Most employee policies today include provisions for employee monitoring. In fact, estimates from the Society for Human Resource Management suggest three out of every four employers use some form of monitoring.
It’s understandable when you consider that some estimates place productivity losses near 40 percent when employees send personal emails, use social media or text during the work day, said attorney Brent Smith who practices employment law.
“In most cases, employers are well within their rights to monitor employees,” he said, adding there are some areas where employers could find themselves being sued, publicly humiliated or both. “The key is to treat your employees the way you would like to be treated.”
Following are guidelines for the most common monitoring issues.
- Email — Employers have the right to establish policies prohibiting personal email and to monitor all email in the workplace, as long as they have a valid business reason.
- Internet — Laws governing Internet monitoring closely follow those for email since workplace computers belong to the business. Employers may block certain websites, limit the amount of time an employee may spend on a particular site and track all websites visited.

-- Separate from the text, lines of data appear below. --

Calculated properties

According to r²SCAN+rVV10 on rev-vdW-DF2 geometries, an ordered monolayer of the carboxylic acid C7H5F9O2 (R-COOH → RCOO* + ½ H2, R = 1H,1H,2H,2H-perfluorohexyl) on bare Cu(111) (3.64 molecules per nm², 2 per cell) (remark: not checked against measurements) has a reaction energy per molecule (from the uncoated surface and the gas, negative if favourable) of -1.33 eV and a work function of the uncoated surface of 4.93 eV.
Calculated properties

BiI2LaO2 (space group P4mm)
functional: SevenNet-0+D3(BJ) (machine-learned potential)
elastic tensor component C44: 10.42 GPa
Poisson's ratio (Hill): 0.265

Co3Cu3Pt2 (space group P4mm)
functional: MACE-MPA-0 (machine-learned potential)
elastic tensor component C44: 102.0 GPa
Poisson's ratio (Hill): 0.304

CMo2NTi2 (space group I-4m2)
functional: PET-OMAD-S (machine-learned potential)
elastic tensor component C44: 88.03 GPa

NSTa (space group P4/nmm)
functional: r2SCAN
elastic tensor component C44: 58.33 GPa
Poisson's ratio (Hill): 0.341
aggregate compressional wave velocity V_P: 5.774 km s⁻¹
aggregate shear-wave velocity V_S: 2.837 km s⁻¹
Debye temperature from elastic wave velocities: 405.4 K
DFT results

Ni2 O6 Ta1 V1 in R3 by DFT-HSE06 -> volume 10.4 Å³/atom
KCO2H in Cmcm, +2% isotropic strain within the (100) plane by PET-OMat-S (machine-learned potential) -> volume 15.2 Å³/atom
Na2 Sb1 Te4 Y1 in P2/m by MACE-MPA-0 (machine-learned potential) -> volume 32.3 Å³/atom
ordered Ga0.8Al0.2As in I-4, +0.5% isotropic strain within the (001) plane by DFT-r2SCAN -> volume 22.9 Å³/atom
B1 C2 V6 in R-3, +1% isotropic strain within the (0001) plane by DFT-PBEsol -> volume 11.0 Å³/atom
Fe5 Ni1 Pt4 in P4/mmm, uniaxially strained by -0.75% along [001] by EAM (force field) -> volume 12.4 Å³/atom
Fe2Pd12ZnHg in I4/mmm, no spin by DFT-PBEsol -> volume 14.3 Å³/atom
HfTi2C2 in P3m1, at 10 GPa by DFT-r2SCAN -> volume 12.6 Å³/atom
Ag1 Au1 Mo16 in C2/m, uniaxially strained by +0.8% along [100] by PET-MAD-S 1.6 (machine-learned potential) -> volume 16.1 Å³/atom
Ir3 P2 in P-4m2 by PET-OMat-S (machine-learned potential) -> volume 14.7 Å³/atom
C10H10F6IN2P in C2/m by PET-MAD-S 1.6+D3(BJ) (machine-learned potential) -> volume 12.0 Å³/atom; vs expt.: volume = 12.51 Å³/atom (240 K, diffraction)
Ga3AlSe3S in P3m1, +1.5% biaxial strain in the (0001) plane by r²SCAN+D3(BJ) -> volume 24.3 Å³/atom
Ba2 Hf1 S6 Sn1 in Pmn21 by SevenNet-l3i5 (machine-learned potential) -> volume 26.4 Å³/atom
Fe5 Ga1 in P4/mmm by DFT-r2SCAN -> volume 12.1 Å³/atom
Hf1 Se6 Sn1 Zr1 in P3m1 by PET-OMat-S (machine-learned potential) -> volume 25.5 Å³/atom
Cl6 Pb1 Si1 in Fm-3m by DFT-PBEsol -> volume 32.0 Å³/atom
Computed values

| compound | symmetry | theory | result |
|---|---|---|---|
| WMoPdSi$_{3}$ | Amm2, No. 38 | r²SCAN | mass density 9.245 g/cc; avg. NN distance r$_{NN}$ 2.565 angstrom; lattice constant a 4.519 angstrom; lattice parameter b 4.521 angstrom; length of lattice vector c 8.273 angstrom; average nearest-neighbor distance at the 10-coordinate Pd site 2.685 angstrom |
| NbTi$_{3}$O$_{8}$ | P6$_{3}$mc, No. 186 | r²SCAN | mass density 4.289 g/cc; avg. NN distance r$_{NN}$ 1.956 angstrom; lattice constant a 5.934 angstrom; length of lattice vector c 9.257 angstrom; closest interatomic contact involving niobium 1.956 angstrom |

Computed values

Crystal & Space group & Theory & Cell volume per atom [Å^3/atom] \\
\hline
PdV$_5$W$_4$ & P4/mmm, No. 123 & DFT (r2SCAN) & 14.5 \\
CdHgS$_2$ & R$\bar{3}$m, No. 166 & r2SCAN+rVV10 & 25.9 \\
DFT results

Formula; Symmetry; Method; Density [g/cm³]; Energy above competing phases [meV/atom]
Mo8La7O24; P1; r2SCAN+U; 6.69; 30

Simulation summary

reaction Ru(dmpd)* + O* → Ru(CH3C(CH)CHC(CH2)CH3)* + OH* on Ru(0001), dmpd: 2,4-dimethylpentadienyl | harmonic transition-state theory on rev-vdW-DF2 (remark: this method missed its lab check on barriers) | 200 °C forward rate constant per site at unit coverages, log10(k/s⁻¹) -5.3 | 300 °C forward rate constant per site at unit coverages, log10(k/s⁻¹) -2.0 | 400 °C forward rate constant per site at unit coverages, log10(k/s⁻¹) 0.4 | lg(k_rev/s⁻¹) at 300 °C, site-normalised, unit coverages 0.5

DFT results

HSE06 run on amorphous Si4O5N2, Hf on Si's site (remark: this method missed its lab check in oxides; a learned potential made the glass; HSE06 spreads holes too much in silica; only 3 of 6 sites gave a value; often inside a band) finished: standard deviation over sites of the vertical level above valence band (charge 0 to -1) = 0.42 eV
HSE06 run on a-N57.14Si42.86, interstitial H (H_i) (remark: this method missed its lab check in oxides; a learned potential made the glass; only 3 of 12 sites gave a value) finished: standard deviation over sites of the vertical level above valence band (charge 0 to -1) = 0.85 eV
HSE06 run on a-Si40N40O20 (at.%), interstitial C (C_i) (remark: this method missed its lab check in oxides; a learned potential made the glass) finished: standard deviation over sites of the vertical level above valence band (charge +2 to +1) = 0.53 eV, standard deviation over sites of the vertical level above valence band (charge +1 to +2) = 0.60 eV, standard deviation over sites of the vertical level above valence band (charge +1 to 0) = 1.26 eV, standard deviation over sites of the vertical level above valence band (charge 0 to -1) = 0.42 eV, standard deviation over sites of the vertical level above valence band (charge -1 to 0) = 0.80 eV, standard deviation over sites of the vertical level above valence band (charge -2 to -1) = 1.18 eV
HSE06 run on a-Ta28.57O71.43 (at.%), Ta-site Sn (Sn_Ta) (remark: this method missed its lab check; a learned potential made the glass) finished: standard deviation over sites of the vertical level above valence band (charge 0 to -1) = 0.06 eV, standard deviation over sites of the vertical level above valence band (charge -2 to -1) = 0.33 eV, standard deviation over sites of the vertical level above valence band (charge -3 to -2) = 0.52 eV
HSE06 run on a-Hf16.67Si16.67O66.67 (at.%), Si-site Ti (Ti_Si) (remark: this method missed its lab check; a learned potential made the glass; only 3 of 6 sites gave a value) finished: standard deviation over sites of the vertical level above valence band (charge +1 to 0) = 0.32 eV
HSE06 run on a-Sn33.33O66.67 (at.%), interstitial F (F_i) (remark: this method missed its lab check; a learned potential made the glass; often inside a band) finished: standard deviation over sites of the vertical level above valence band (charge 0 to -1) = 0.26 eV
HSE06 run on a-Hf33.33O66.67 (at.%), interstitial Cl (Cl_i) (remark: this method missed its lab check; a learned potential made the glass) finished: standard deviation over sites of the vertical level above valence band (charge +1 to 0) = 0.13 eV, standard deviation over sites of the vertical level above valence band (charge 0 to -1) = 0.31 eV
HSE06 run on amorphous Al2O3, interstitial N (remark: this method missed its lab check; a learned potential made the glass) finished: standard deviation over sites of the vertical level above valence band (charge +1 to 0) = 0.52 eV, standard deviation over sites of the vertical level above valence band (charge 0 to -1) = 0.31 eV, standard deviation over sites of the vertical level above valence band (charge -1 to 0) = 0.80 eV, standard deviation over sites of the vertical level above valence band (charge -3 to -2) = 0.68 eV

Calculated properties

Ag1 Ru1 (space group Pm-3m) / mBEEF / D(E) averaged from about 0.2 eV below to about 0.2 eV above E_F: 1.437 states/eV per atom / Fermi velocity averaged over the Fermi surface: 3.752 10⁵ m/s
Au3 Zn1 (space group P-6m2) / r²SCAN / D(E) averaged from about 0.2 eV below to about 0.2 eV above E_F: 0.295 states/eV per atom / Fermi velocity averaged over the Fermi surface: 10.04 10⁵ m/s / direction-averaged Drude plasma frequency: 7.729 eV / ω_p (basal plane): 7.785 eV / c-axis Drude plasma frequency: 7.617 eV / mean ρ_0 × λ over crystal directions: 9.703 10⁻¹⁶ Ω m²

tetragonal palladium monoselenide (PdSe) (No. 84), (312) facet | DFT (r2SCAN) | electron work function 5.11 eV
Y3Ge4 (Cmcm), (010) surface | r2SCAN+rVV10 | electron work function 3.25 eV
rhombohedral Ti$_2$CoAl$_3$ (No. 166), (02$\bar{2}$1) facet | DFT (r2SCAN) | electron work function 4.26 eV
orthorhombic NiPtSi (No. 62), (101) facet, spin polarisation off | DFT (r2SCAN) | electron work function 5.12 eV
rhombohedral Tm$_2$Rh$_3$Ge (No. 166), (11$\bar{2}$3) facet | DFT (r2SCAN) | electron work function 3.91 eV
orthorhombic YGe$_3$ (No. 63), (131) facet | DFT (r2SCAN) | electron work function 3.90 eV
rhombohedral Sc$_2$NH$_2$ (No. 166), (0001) facet | vdW-DF-cx | electron work function 3.97 eV
Ta2NbW4Re2 (I4/mmm), (109) surface | DFT (r2SCAN) | electron work function 4.79 eV
hexagonal Sc$_2$Co$_3$Ga (No. 194), (10$\bar{1}$1) facet | DFT (r2SCAN) | electron work function 3.27 eV
cubic Ta$_6$FeIr (No. 200), (211) facet | DFT (r2SCAN) | electron work function 4.11 eV
hexagonal Lu$_2$Co$_3$Ga (No. 194), (11$\bar{2}$2) facet | DFT (r2SCAN) | electron work function 3.68 eV
orthorhombic Sr$_2$Zn$_3$In$_5$ (No. 72), (021) facet | DFT (r2SCAN) | electron work function 3.76 eV
triclinic La$_5$NSe$_4$ (No. 2), ($\bar{1}$21) facet | DFT (r2SCAN) | electron work function 2.20 eV
monoclinic Fe$_2$Al$_2$Ge (No. 12), (20$\bar{1}$) facet | DFT (r2SCAN) | electron work function 4.44 eV
orthorhombic SmCoGe$_2$ (No. 71), (013) facet, spin polarisation off | DFT (r2SCAN) | electron work function 3.51 eV
hexagonal Ta$_2$MoS$_6$ (No. 193), (0001) facet | DFT (r2SCAN) | electron work function 6.13 eV
tetragonal PdAg$_2$ (No. 139), (105) facet | r2SCAN+rVV10 | electron work function 4.59 eV
tetragonal TiTaMo (No. 107), (110) facet | DFT (r2SCAN) | electron work function 4.65 eV
orthorhombic Ni$_3$GaGe$_4$Si (No. 44), (010) facet, spin polarisation off | DFT (r2SCAN) | electron work function 4.85 eV
K3Sc8S12 (P2/m), (001) surface | DFT (r2SCAN) | electron work function 1.34 eV
Cu5Mo4O12 (C2/m), (11-1) surface | DFT (r2SCAN) | electron work function 4.72 eV
orthorhombic dimolybdenum nitride (Mo$_2$N) (No. 63), (010) facet | DFT (r2SCAN) | electron work function 4.68 eV; vs experimental value: Mo2N (phase not stated): work function 5.33 eV
monoclinic Th$_2$Cr$_2$C$_3$ (No. 12), (111) facet, spin polarisation off | DFT (PBEsol) | electron work function 3.35 eV
tetragonal La$_2$NSe (No. 129), (103) facet | DFT (r2SCAN) | electron work function 2.36 eV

- Telephone and voicemail — The Electronic Communications Privacy Act prohibits employers from monitoring employees’ personal calls without their knowledge and consent.
- Hidden cameras — Employers may install hidden cameras to monitor employees but only in areas where there’s no expectation of privacy. There aren’t any laws requiring employers to notify employees of hidden cameras, but doing so is the ethical choice.
“Generally, when people accept a job, they voluntarily surrender their workplace privacy in exchange for gainful employment,” said Smith, “but that doesn’t mean they surrender their privacy rights in general.” Deceitful, secret or intrusive monitoring is usually grounds for legal action by employees. It’s safest and most respectful to monitor employees only when there’s an obvious business purpose.